Working as a forensic technician is challenging, especially in terms of safety issues. So avoiding simple accidents and working safely warrants attention. This month the Safety Guys alert you to the potential significant physical hazards present at crime scenes and in the workplace. What do we mean when we say “physical hazards?” Obviously, they include conditions and situations that might lead to slips, trips, and falls as well as the constant threat of bites, scratches, and injuries from insects and animals. But, in addition to these common issues we want you to start thinking about the not so obvious hazards such as electrical safety hazards and high noise areas.
Let’s Start With the Easy Stuff
Many injuries arise from poor housekeeping. Slips, trips, and falls are too common and easily avoided. Begin with organizing the storage areas. Be watchful not to create hazards with your material storage. Stack and interlock stored supplies, containers, and other materials that are tiered. Limit the height so that they are stable and secure against sliding or collapse. Minimize chaotic accumulation of materials in storage areas that could cause tripping, hinder access, or present a fire risk.
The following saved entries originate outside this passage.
* KNbO3/AgNbO3 heterojunction, pseudomorphic on LaGa0.5Y0.5O3(001): an ML model of a dielectric-dependent hybrid + SOC (remark: this method failed a lab check) valence band offset Ev(first layer) − Ev(second layer) -0.55 eV
* PbHfO3/SrZr0.5Sn0.5O3 heterojunction, pseudomorphic on BaSnO3(001): an ML model of a dielectric-dependent hybrid + SOC (remark: this method failed a lab check) valence band offset Ev(first layer) − Ev(second layer) 1.31 eV
* KTaO3/Ba0.5Pb0.5SnO3 heterojunction, pseudomorphic on SrTiO3(001): an ML model of a dielectric-dependent hybrid + SOC (remark: this method failed a lab check) valence band offset Ev(first layer) − Ev(second layer) -0.48 eV
* β-Al1.25In0.5Ga0.25O3/β-Ga2O3 heterojunction, pseudomorphic on β-Al0.5In0.5GaO3(010): an ML model of a dielectric-dependent hybrid + SOC (remark: this method failed a lab check) valence band offset Ev(first layer) − Ev(second layer) -0.20 eV
* NaSbO3/CaHfO3 heterojunction, pseudomorphic on Y0.5Bi0.5Sc0.5Lu0.5O3(001): an ML model of a dielectric-dependent hybrid + SOC (remark: this method failed a lab check) valence band offset Ev(first layer) − Ev(second layer) -0.24 eV
* NaSbO3/SrGeO3 heterojunction, pseudomorphic on KTaO3(001): an ML model of a dielectric-dependent hybrid + SOC (remark: this method failed a lab check) valence band offset Ev(first layer) − Ev(second layer) -0.79 eV
* β-Al0.25In0.5Ga1.25O3/β-(Al0.375Ga0.625)2O3 heterojunction, pseudomorphic on β-Al1.5Ga0.5O3(010): an ML model of a dielectric-dependent hybrid + SOC (remark: this method failed a lab check) valence band offset Ev(first layer) − Ev(second layer) 0.23 eV
* β-Al0.5In0.5GaO3/β-Al0.25Ga1.75O3 on β-Al0.5Ga1.5O3(010): an ML model of a dielectric-dependent hybrid + SOC (remark: this method failed a lab check) valence band offset Ev(first layer) − Ev(second layer) 0.23 eV
* β-(Al0.375Ga0.625)2O3/β-(Al0.625Ga0.375)2O3 heterojunction, pseudomorphic on β-Al1.5Ga0.5O3(010): an ML model of a dielectric-dependent hybrid + SOC (remark: this method failed a lab check) valence band offset Ev(first layer) − Ev(second layer) 0.10 eV
* LaScO3/PbTiO3 on KNbO3(001): an ML model of a dielectric-dependent hybrid + SOC (remark: this method failed a lab check) valence band offset Ev(first layer) − Ev(second layer) -1.10 eV
* Ba0.5Pb0.5TiO3/BiAlO3 heterojunction, pseudomorphic on Sr0.5Ca0.5TiO3(001): an ML model of a dielectric-dependent hybrid + SOC (remark: this method failed a lab check) valence band offset Ev(first layer) − Ev(second layer) 0.44 eV
* β-(Al0.375Ga0.625)2O3/β-Al1.5In0.25Ga0.25O3 heterojunction, pseudomorphic on β-AlGaO3(010): an ML model of a dielectric-dependent hybrid + SOC (remark: this method failed a lab check) valence band offset Ev(first layer) − Ev(second layer) 0.21 eV
* β-Al1.25In0.25Ga0.5O3/β-AlIn0.5Ga0.5O3 heterojunction, pseudomorphic on β-Al0.75Ga1.25O3(010): an ML model of a dielectric-dependent hybrid + SOC (remark: this method failed a lab check) valence band offset Ev(first layer) − Ev(second layer) -0.13 eV
* Ca0.5Pb0.5Zr0.75Sn0.25O3/SrSn0.25Ti0.75O3 heterojunction, pseudomorphic on BiInO3(001): an ML model of a dielectric-dependent hybrid + SOC (remark: this method failed a lab check) valence band offset Ev(first layer) − Ev(second layer) 0.69 eV
* KTaO3/SrSnO3 heterojunction, pseudomorphic on PbSnO3(001): an ML model of a dielectric-dependent hybrid + SOC (remark: this method failed a lab check) valence band offset Ev(first layer) − Ev(second layer) 0.56 eV
* K0.5Na0.5TaO3/AgSbO3 heterojunction, pseudomorphic on SrTiO3(001): an ML model of a dielectric-dependent hybrid + SOC (remark: this method failed a lab check) valence band offset Ev(first layer) − Ev(second layer) -0.88 eV
* BaSnO3/CaHfO3 heterojunction, pseudomorphic on SrHf0.75Ti0.25O3(001): an ML model of a dielectric-dependent hybrid + SOC (remark: this method failed a lab check) valence band offset Ev(first layer) − Ev(second layer) -0.28 eV
* KTaO3/PbSnO3 on Ca0.5Pb0.5TiO3(001): an ML model of a dielectric-dependent hybrid + SOC (remark: this method failed a lab check) valence band offset Ev(first layer) − Ev(second layer) -0.79 eV
* NaSbO3/CaHfO3 on SrTiO3(001): an ML model of a dielectric-dependent hybrid + SOC (remark: this method failed a lab check) valence band offset Ev(first layer) − Ev(second layer) -0.59 eV
* β-(Al0.375Ga0.625)2O3/β-(Al0.75Ga0.25)2O3 heterojunction, pseudomorphic on β-Al0.5Ga1.5O3(010): an ML model of a dielectric-dependent hybrid + SOC (remark: this method failed a lab check) valence band offset Ev(first layer) − Ev(second layer) 0.15 eV
* β-In0.5Ga1.5O3/β-Al0.75In0.25GaO3 on β-AlGaO3(001): an ML model of a dielectric-dependent hybrid + SOC (remark: this method failed a lab check) valence band offset Ev(first layer) − Ev(second layer) 0.19 eV
* SrHfO3/CaSnO3 on AgNbO3(001): an ML model of a dielectric-dependent hybrid + SOC (remark: this method failed a lab check) valence band offset Ev(first layer) − Ev(second layer) 0.36 eV
* SrZrO3/KTa0.25Sb0.75O3 heterojunction, pseudomorphic on GdScO3(001): an ML model of a dielectric-dependent hybrid + SOC (remark: this method failed a lab check) valence band offset Ev(first layer) − Ev(second layer) 0.17 eV
* β-(In0.125Ga0.875)2O3/β-AlIn0.5Ga0.5O3 heterojunction, pseudomorphic on β-Al0.5Ga1.5O3(−201): an ML model of a dielectric-dependent hybrid + SOC (remark: this method failed a lab check) valence band offset Ev(first layer) − Ev(second layer) -0.09 eV
* SrZr0.5Sn0.5O3/Ba0.5Ca0.5Zr0.25Hf0.75O3 on NaTa0.25Nb0.75O3(001): an ML model of a dielectric-dependent hybrid + SOC (remark: this method failed a lab check) valence band offset Ev(first layer) − Ev(second layer) -0.23 eV
* NaSbO3/LaScO3 heterojunction, pseudomorphic on YScO3(001): an ML model of a dielectric-dependent hybrid + SOC (remark: this method failed a lab check) valence band offset Ev(first layer) − Ev(second layer) -0.78 eV
* La0.5Bi0.5InO3/Sr0.5Pb0.5Zr0.75Sn0.25O3 heterojunction, pseudomorphic on LaScO3(001): an ML model of a dielectric-dependent hybrid + SOC (remark: this method failed a lab check) valence band offset Ev(first layer) − Ev(second layer) 0.00 eV
* β-Al1.25In0.25Ga0.5O3/β-(Al0.75In0.25)2O3 heterojunction, pseudomorphic on β-Al0.5In0.25Ga1.25O3(−201): an ML model of a dielectric-dependent hybrid + SOC (remark: this method failed a lab check) valence band offset Ev(first layer) − Ev(second layer) -0.06 eV
* KNbO3/BiLuO3 heterojunction, pseudomorphic on SrZrO3(001): an ML model of a dielectric-dependent hybrid + SOC (remark: this method failed a lab check) valence band offset Ev(first layer) − Ev(second layer) -0.57 eV
* β-AlGaO3/β-AlIn0.5Ga0.5O3 heterojunction, pseudomorphic on β-Al0.25Ga1.75O3(001): an ML model of a dielectric-dependent hybrid + SOC (remark: this method failed a lab check) valence band offset Ev(first layer) − Ev(second layer) -0.22 eV
* β-Ga2O3/β-AlGaO3 heterojunction, pseudomorphic on β-Al0.5In0.25Ga1.25O3(−201): an ML model of a dielectric-dependent hybrid + SOC (remark: this method failed a lab check) valence band offset Ev(first layer) − Ev(second layer) 0.17 eV
* LaAl0.5Lu0.5O3/KTaO3 on GdScO3(001): an ML model of a dielectric-dependent hybrid + SOC (remark: this method failed a lab check) valence band offset Ev(first layer) − Ev(second layer) 0.35 eV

Next, perform a general facility inspection concentrating on walking/ working surfaces, lighting, and egress pathways. It is imperative that emergency exit routes remain clear and unobstructed at all times. Make sure floors are smooth and free of cracks or lips that could catch or trip. Inspect storage racks, hand trucks, and other equipment to ensure good mechanical condition. Pay special attention to the castors. Note the lighting conditions and measure illumination in those areas that seem dim. Compare results to those recommended by IES and ANSI.1 Ensure all lights within seven feet of the floor are protected against accidental breakage. Slip plastic protective tubes over florescent bulbs prior to mounting or install screens or plastic diffusers onto the fixtures. Finally, note areas with special lighting requirements and train employees to allow for eye adjustment before working in those areas.
You Might Be In For a Shock
While performing your facility inspection, keep an eye out for electrical hazards. Frequently found problems include improper use of extension cords or cords with cut, torn, or frayed insulation; exposed wiring; missing grounding plugs; open electrical panels; and over-loaded circuits. Less obvious hazards are present on work tables, fume hoods, or biosafety cabinets and wet vacuum systems. Pay close attention to wet areas. First, equip all electrical power outlets in wet locations with ground fault circuit interrupters, or GFCI, to prevent accidental electrocutions. GFCIs are designed to “trip” and break the circuit when a small amount of current begins flowing to ground. Wet locations include outlets within six feet of a sink, faucet, or other water source, and outlets located outdoors or in areas that get washed down routinely. Specific GFCI outlets can be used individually or install GFCI in the electrical panel to protect entire circuits.